We restrict our model to static, gray-scale luminance images projected onto a single cyclopean fovea. This excludes any kind of temporal changes beyond the very coarse separation by presentation duration we made in our model. A true processing of stimuli over time would go beyond our current computational capabilities. Nonetheless, it is worth highlighting that temporal processing was investigated and seems to be explainable by two or maximally three temporal channels (Watson,
1986; Watson & Nachmias,
1977). However, we are not aware of a combination of these models for temporal processing with masking or discrimination models. Furthermore, luminance images exclude color processing, which requires considerably more complex models of the optics to include chromatic aberrations (Bedford & Wyszecki,
1957; Charman & Jennings,
1976) and of the retinal sampling, adaptation and processing, which differ between color channels (Brainard,
2015). Additionally, cortical processing of color is understood less completely (Gegenfurtner,
2003). Finally, luminance images contain no depth information, which relieves us from explicitly modelling 3D scenes, the optical effects on objects outside the focal plane and binocular vision.
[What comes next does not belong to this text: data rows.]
0.6396], ["O", 0.039, 0.8735, 0.8905], ["Ca", 0.0542, 0.5981, 0.8519], ["Si", 0.2546, 0.4466, 0.8074], ["Si", 0.885, 0.7977, 0.8746], ["O", 0.9798, 0.8669, 0.7782], ["O", 0.3352, 0.6629, 0.6141], ["O", 0.443, 0.5132, 0.718], ["Si", 0.4936, 0.3372, 0.6217], ["O", 0.3804, 0.9932, 0.6827], ["Ca", 0.387, 0.9244, 0.7482], ["O", 0.7724, 0.8236, 0.7265], ["Ca", 0.3334, 0.3239, 0.9374], ["O", 0.8629, 0.4746, 0.8162], ["Ca", 0.9605, 0.1246, 0.8181], ["O", 0.3379, 0.163, 0.9643], ["O", 0.8264, 0.638, 0.9683], ["Ca", 0.7873, 0.3016, 0.6419], ["O", 0.3385, 0.1034, 0.9006], ["Si", 0.5493, 0.0937, 0.6886], ["O", 0.2099, 0.5287, 0.8314], ["O", 0.3687, 0.6505, 0.6768], ["Ca", 0.7396, 0.2907, 0.8527], ["Ca", 0.9766, 0.1445, 0.941], ["O", 0.4977, 0.4786, 0.6077], ["O", 0.629, 0.2809, 0.8941], ["Ca", 0.3731, 0.7673, 0.8203], ["Ca", 0.9835, 0.7955, 0.6376], ["O", 0.1738, 0.4777, 0.7164], ["Si", 0.7805, 0.4182, 0.7863], ["O", 0.847, 0.6364, 0.8625], ["O", 0.177, 0.8394, 0.614], ["Si", 0.0588, 0.3308, 0.6965], ["O", 0.0569, 0.2162, 0.858], ["O", 0.1463, 0.7577, 0.7648], ["O", 0.9816, 0.4862, 0.6145], ["O", 0.6566, 0.8232, 0.6123], ["O", 0.8246, 0.6332, 0.7024], ["Ca", 0.3249, 0.9754, 0.9403], ["Ca", 0.1514, 0.518, 0.9367], ["Si", 0.4026, 0.7714, 0.8828], ["O", 0.8378, 0.1714, 0.6133], ["O", 0.3259, 0.6682, 0.9649], ["O", 0.8102, 0.6532, 0.6127], ["Si", 0.1354, 0.8743, 0.7867], ["Ca", 0.7943, 0.2787, 0.7212], ["O", 0.0017, 0.9983, 0.6149], ["Si", 0.6741, 0.0837, 0.7965], ["O", 0.1246, 0.3257, 0.9077]]}, "definitions": "The barrier for holes is the channel's valence edge less the insulator's, and that for electrons is the insulator's conduction edge less the channel's. By our own rule, the glass's valence edge passes over one filled level for every 20 anions, which in oxides usually puts it 0.2 to 0.7 eV under the highest, and with nitrogen can put it further. Its conduction edge passes over up to as many empty levels that are spread over fewer than ten atoms.", "run_times": ["r²SCAN and HSE06 on the channel's crystal (8 atoms): 8 s on 16 vCPUs (Intel Xeon).", "melt, quench and vibrations of the glass with PET-MAD, 6 runs (115 atoms): 1,193 to 2,113 s each on 4 vCPUs (Intel Xeon).", "r²SCAN relaxation of the glass in the DFT code, 6 runs (115 atoms): 186 to 749 s each on 16 vCPUs (AMD EPYC).", "levels of the glass in the DFT code, once with HSE06 and twice with dielectric-dependent PBE0, 6 runs (115 atoms): 310 to 515 s each on 16 vCPUs (AMD EPYC).", "melt and quench of the insulator on the channel with PET-MAD, 10 runs (286 atoms): 1,380 to 2,929 s each on 16 vCPUs (AMD EPYC).", "r²SCAN relaxation of the stack in the DFT code, 10 runs (382 atoms): 188 to 644 s each on 16 vCPUs (AMD EPYC, Intel Xeon)."]}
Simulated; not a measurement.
{"formula": "Fe2CrO5", "space_group": "Cmcm", "property": "a calculation that gave no result", "of": {"calculation": "magnetocrystalline anisotropy", "settings": {"functional": "r2SCAN", "self-consistent": false}}, "method": {"name": "magnetocrystalline anisotropy, for the crystal as relaxed in r²SCAN+U (U = 2.5 eV on Fe and 1 eV on Cr)", "program": "dft"}, "notes": ["The remaining notes are on the crystal's structure and ground state.", "In our tests on oxides, the gap in r²SCAN with a U missed measured ones by 0.5 eV on average, and was about as often too wide as too narrow.", "r²SCAN+U can choose the wrong magnetic order, or give one to a crystal that really has none."], "caution": "The crystal's structure or ground state is in some doubt; see the notes after the results.", "structure": {"cell": {"a": 3.676, "b": 9.855, "c": 9.818}, "sites": [["Fe", "8f", 0, 0.1394, 0.0647], ["Cr", "4c", 0, 0.8213, 0.25], ["O", "4c", 0, 0.257, 0.25], ["O", "8f", 0, 0.0499, 0.6188], ["O", "8f", 0, 0.3049, 0.5838]], "relaxed_in": "r²SCAN+U (U = 2.5 eV on Fe and 1 eV on Cr)", "starting_structure": "a calculated one from the Alexandria database"}, "ground_state": {"method": "r²SCAN+U", "program": "dft", "energy_above_hull_meV_per_atom": 82, "magnetic_order": "antiferromagnetic"}, "notes_on_the_results": {"notes": ["The anisotropy is not settled, since the spins' response to spin–orbit coupling comes out unstable. An unstable response may be the method's fault, or the calculated collinear order may be no minimum.", "The remaining notes are on the crystal's structure and ground state.", "Another structure of this formula, one from the Materials Project in space group C2/c, lies 22 meV per atom below the crystal.", "In its magnetic order, a distortion strains the crystal by up to 0.3% and shifts atoms by up to 0.01 Å, which is averaged out in the structure that is given."]}, "run_times": {"this_calculation": ["r²SCAN single point with force-theorem magnetic anisotropy, stopped by an error, 3 runs (32 atoms, 60 k-points, spin-polarised): 63 s to 3.5 min each on 16 vCPUs, summing to 5.7 min."]}}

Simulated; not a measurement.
{"formula": "Tl2Ag(CO3)2", "space_group": "C2/m", "property": "effective masses", "method": {"name": "r²SCAN without spin–orbit coupling or phonons, as the bare bands' conductivity masses, averaged over each edge's carriers at 300 K", "program": "The DFT code and BoltzTraP2 26.3.1", "known_error": "We have no test on magnets, whose masses depend strongly on the functional."}, "notes": ["A carrier's mass is the harmonic mean over directions.", "The distance to the next band is the least at one k-point, among the states within 0.1 eV of the edge.", "The masses are averaged over magnetic domains.", "Spin–orbit coupling on its heavy atoms can change the masses markedly.", "The moments are held in their order, which a real crystal may have lost at 300 K. Another order, even of nearly the same energy, can halve or double a heavy mass.", "Values are capped at 50 mₑ. A heavier mass is only rough, and the interpolation's noise can make it far too light.", "The remaining notes are on the crystal's structure and ground state.", "r²SCAN can choose the wrong magnetic order, or give one to a crystal that really has none."], "caution": "Some of these results are doubtful; see the notes after them.", "structure": {"cell": {"a": 11.335, "b": 5.207, "c": 6.585, "beta": 118.05}, "sites": [["Tl", "4i", 0.1845, 0, 0.7053], ["Ag", "2a", 0, 0, 0], ["C", "4i", 0.4897, 0, 0.7725], ["O", "4i", 0.3873, 0, 0.1639], ["O", "8j", 0.0803, 0.2893, 0.2638]], "relaxed_in": "r²SCAN", "starting_structure": "a calculated one from the Alexandria database"}, "values": {"electron_mass_mₑ": 0.57, "electron_masses_by_direction_mₑ": {"along b": 0.19, "at 15° from the normal to the ab plane": 14, "at 15° from a": "over 50"}, "electron_density_of_states_mass_mₑ": 3.3, "effective_density_of_conduction_states_at_300_K_per_cm3": 1.5e+20, "distance_to_the_next_conduction_band_of_its_spin_eV": 3.3, "hole_mass_mₑ": 0.54, "hole_masses_by_direction_mₑ": {"along b": 0.18, "at 27° from the normal to the ab plane": 12, "at 5° from [10−1]": "over 50"}, "hole_density_of_states_mass_mₑ": 4.4, "effective_density_of_valence_states_at_300_K_per_cm3": 2.3e+20, "distance_to_the_next_valence_band_of_its_spin_eV": 0.34}, "ground_state": {"method": "r²SCAN", "program": "dft", "energy_above_hull_meV_per_atom": 26, "magnetic_order": "antiferromagnetic"}, "notes_on_the_results": {"notes": ["Electrons: 0.19 mₑ along b, 14.2 at 15° from the normal to the ab plane and 60 at 15° from a, with a harmonic mean of 0.57. Their density-of-states mass, with all bands and valleys, is 3.27 mₑ. At the edge's own wavevector, the next band of its spin lies 3.77 eV higher. Among the states within 0.1 eV of the edge, that vertical distance falls to about 3.30 eV.", "Holes: 0.18 mₑ along b, 11.6 at 27° from the normal to the ab plane and 91 at 5° from [10−1], with a harmonic mean of 0.54. Their density-of-states mass, with all bands and valleys, is 4.39 mₑ. At the edge's own wavevector, the next band of its spin lies 0.66 eV lower. Among the states within 0.1 eV of the edge, that vertical distance falls to about 0.34 eV.", "The gap of these bands, 0.41 eV, is well under HSE06's, 1.72, so a light band's mass is probably too light.", "The magnetic cell is twice as large as the crystal's primitive cell. That folds the bands, so the next band can be the same one, brought from another wavevector.", "The remaining notes are on the crystal's structure and ground state.", "In r²SCAN, a gap as narrow as this crystal's is often half the real one, or less."]}, "run_times": {"this_property": ["r²SCAN single point with band energies, 6 runs (22 atoms, 288 k-points, spin-polarised): from 26 s (bands at 1 k-point) to 3.0 min (bands at 320 k-points) on 16 vCPUs, summing to 11 min.", "BoltzTraP2, band interpolation and Boltzmann transport (22 atoms, 8 bands, 612 irreducible k-points): 8 s on 4 vCPUs (AMD EPYC).", "Together these used 2.9 vCPU-hours."]}}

Modelling binocular vision is possible, but results in considerably more complex psychophysical models (Baker, Meese, & Georgeson,
2007; Georgeson, Wallis, Meese, & Baker,
2016; Legge,
1984a,
1984b; Meese, Georgeson, & Baker,
2006). The additional complexity arises, because human observers do not only nontrivially combine the binocular input into one combined image, but can also perceive disparity (spatial shift between eyes) and luster (contrast differences between eyes). Under dichoptic presentation, these additional channels can lead to interesting unintuitive results (e.g., May & Zhaoping,
2016).